Quote:
Originally Posted by Mark Lapierre John: Those are questions of morality and ethics. Some people already combine those with religion and spirituality. It doesn't seem to have done much good. |
I guess I'm having a hard time getting my point across. I'm not suggesting that it's doing "much good." In fact, I'm not passing any value judgments on it at all.
I'm suggesting the following concept: all non-scientific beliefs (yours, mine, everyone's) might as well be called spirituality, even in people who consider themselves atheists.
Atheists could use a different term, if they liked. But I'm suggesting that there are really only two kinds of knowledge: scientific knowledge, and
everything else.
And a very large part of the human experience falls into
everything else.
As in, there's very little difference between the man who says, "I believe cheating is wrong," and the man who says, "I believe in God." Neither can be proven by science. Both are matters of belief. Both are identifying traits of the believer's ideology. Both can be supported (and refuted) by logical arguments.

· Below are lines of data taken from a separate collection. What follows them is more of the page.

TaNb2CN2 (Immm)

The starting structure is that of NbN (Fm-3m), with 1/3 of the N replaced by C and 1/3 of the Nb replaced by Ta in one ordered arrangement.

VASP relaxed the cell in PBE, with PBE PAW potentials (C, N, Nb_sv, Ta_pv), a 520 eV cutoff, Gaussian smearing of 0.1 eV. A copy was also relaxed with the machine-learned potential PET-OMAD-S.

Computing times, on virtual CPUs of a shared server
Method | k-points | One run
PBE (VASP) | 11×11×11 | 4.6 min on 2 CPUs
r2SCAN+rVV10 (VASP) | 11×11×11 | 11 min on 2 CPUs
PET-OMAD-S | n/a | under 1 s on 1 CPU
One run is the wall time to compute the 6-atom cell from scratch, at fixed geometry with those k-points, plus any analysis of its bands, orbitals and charges, which differs between methods.

The density of states is a broadened average over interpolated bands, and can be 20% or more from the value at the Fermi level itself. The formation energy's elemental references include diamond-cubic C.

The crystal is orthorhombic (Immm). Its primitive cell in POSCAR format:
TaNb2CN2
1.0
-3.1384 0 0
0 4.4387 0
1.5692 -2.2194 -4.7285
C N Nb Ta
1 2 2 1
Direct
0 0 0
0.3346 0.3346 0.6691
0.6654 0.6654 0.3309
0.3407 0.8407 0.6813
0.6593 0.1593 0.3187
0 0.5 0

At 0 K, PET-OMAD-S finds it unstable, with imaginary vibration in a supercell of 48 atoms (down to 30i cm⁻¹).

Method | Formation energy (eV/atom) | Bulk modulus (GPa) | Density of states within 0.4 eV of E_F (states/eV per atom)
PBE | −0.875 | n/a | 0.44
PET-OMAD-S | −1.032 | 292 | n/a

No value judgments implied.
But it's an important concept. Because it basically means that human beings are spiritual by nature (that is, we have the need to form beliefs which do not conform to science).
The man who believes that cheating is wrong because of logical arguments regarding societal impact may think himself superior to the man who believes cheating is wrong because God said it was so (or vice versa), but I find both of those men pretty damned similar.